Honiara : 10 May 2017
Letter to the Editor, Island Sun and Solomon Star Newspapers.
According to Vaeno Vigulu, the Permanent Secretary of Forestry and Research, the forests in the Solomon Islands have been logged to an unsustainable level.
Mr Vigulu, speaking with the SIBC, said the country’s forests had suffered to massive harvests.
He added, “But it’s what the people want. Across the country, they want to harvest their trees so they harvest them.”
“What we try to do is to regulate this industry under the current forest act and our regulations so that we can try to minimise the destruction to our forests which will allow the re-growth of our local species so that we can harvest them back in the next 10 to 15 years.”
The SIBC, news item from which I will quote, further reported.
“Last year, the logging industry collected its biggest revenue of all time of more than $SBD500 million dollars.
“But it came at a huge price. Reports of huge detrimental environmental impacts, such as soil degradation, reduced river flows and impact on forest animals are well-known and widespread.
“In March, the Ministry of Forestry stopped issuing licenses to new logging companies, or non-members of the Solomon Forest Association.
“More than 100 logging companies are operating in the country and 77 of those companies were members of the SFA.”
To put into proper context what Mr Vigulu referred to as,“But it’s what the people want. Across the country, they want to harvest their trees so they harvest them,” I suggest one should read the excellent research paper written by Dr Tarcisius Tara Kabutaulaka entitled ‘Underlying Causes of Deforestation and Forest Degradation – Paths in the Jungle: Landowners, Deforestation and Forest Degradation in Solomon Islands.”
This document can be downloaded via the internet.
Dr Tara in his concluding piece to the research paper said.

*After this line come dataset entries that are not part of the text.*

Properties predicted by machine learning for possibly hypothetical materials (not simulated directly).

| Formula | Space group | System | Theory | Tensile surface stress averaged over directions [N/m] |
|---|---|---|---|---|
| LaAg₂Al₂(100) | P2₁2₁2₁ | - | ML-r²SCAN | 0.73 |
| Ca₂Sn₂As₃N(100) | C2 | - | ML-r²SCAN | 0.78 |
| Ra₃Bi₂TeO₉(101̄1) | R3m | - | ML-r²SCAN | 0.64 |
| Ta₉Ni₄P₅Pt(0001) | R3̄m | - | ML-r²SCAN | 2.53 |
| ScZr₃Mn₈(130) | Cm | - | ML-r²SCAN | 0.24 |
| AgCd2AlSe4 | I-42m | (001) surface | ML-r²SCAN | 0.12 |
| MnC₂Te₃(111) | Cmcm | - | ML-r2SCAN+rVV10 | 0.03 |
| Hf₅La₂(021) | Ibam | - | ML-r²SCAN | 1.23 |
| YNb₅Pb₅(101) | C2/m | - | ML-r²SCAN | 1.69 |
| SiO2 | Ibam | (010) surface | ML-r2SCAN+rVV10 | 0.50 |
| Ti₅InAg(001) | P4/mmm | - | ML-r²SCAN | 1.41 |
| LaZrAsS₂(100) | Cmcm | - | ML-r²SCAN | 0.59 |
| Ag₃Ge(110) | Pm3̄m | - | ML-r²SCAN | 1.10 |
| Er3Sb2Se | Immm | (001) surface | ML-r²SCAN | 0.86 |
| NbZrN₂(101̄4) | R3̄m | - | ML-r²SCAN | 4.20 |
| MnSnF₆(101̄1) | R3̄ | - | ML-r2SCAN+U | 0.02 |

“The logging industry in Solomon Islands demonstrates that landowners have significant authority to determine forestry outcomes. They could influence the fate of forest degradation and deforestation.
“However, they have been unable to do so because of a lack of power. This lack of power emanates from the fact that they do not have access to appropriate and much needed legal counselling, they do not have access to government forestry advice.
“Furthermore, many landowners have been motivated by the desire for income generation. They will continue to accept logging and, therefore, contribute to deforestation unless alternative means of income generation opportunities are provided.
"Landowner acceptance of logging is merely a pragmatic response to their changing needs and increasing influence of a cash economy.”
“One could conclude, therefore, that landowners currently contribute to the rate of deforestation.
“Furthermore, the concept of landowner is and should not be treated as homogenous.”
The challenge to the country is therefore clear, as I see it, and identified by Dr Tara.
Unless other sources of income generation are found landowners in particular will continue their pragmatic response to create money from havesting their trees then deforestation and forest degradation will worsen affecting the land and influencing climate change.
I would urge the SIG, while trying to further regulate the forestry industry, to give increased forestry advice to all landowners so they make the right decisions when considering whether or not to harvests their trees.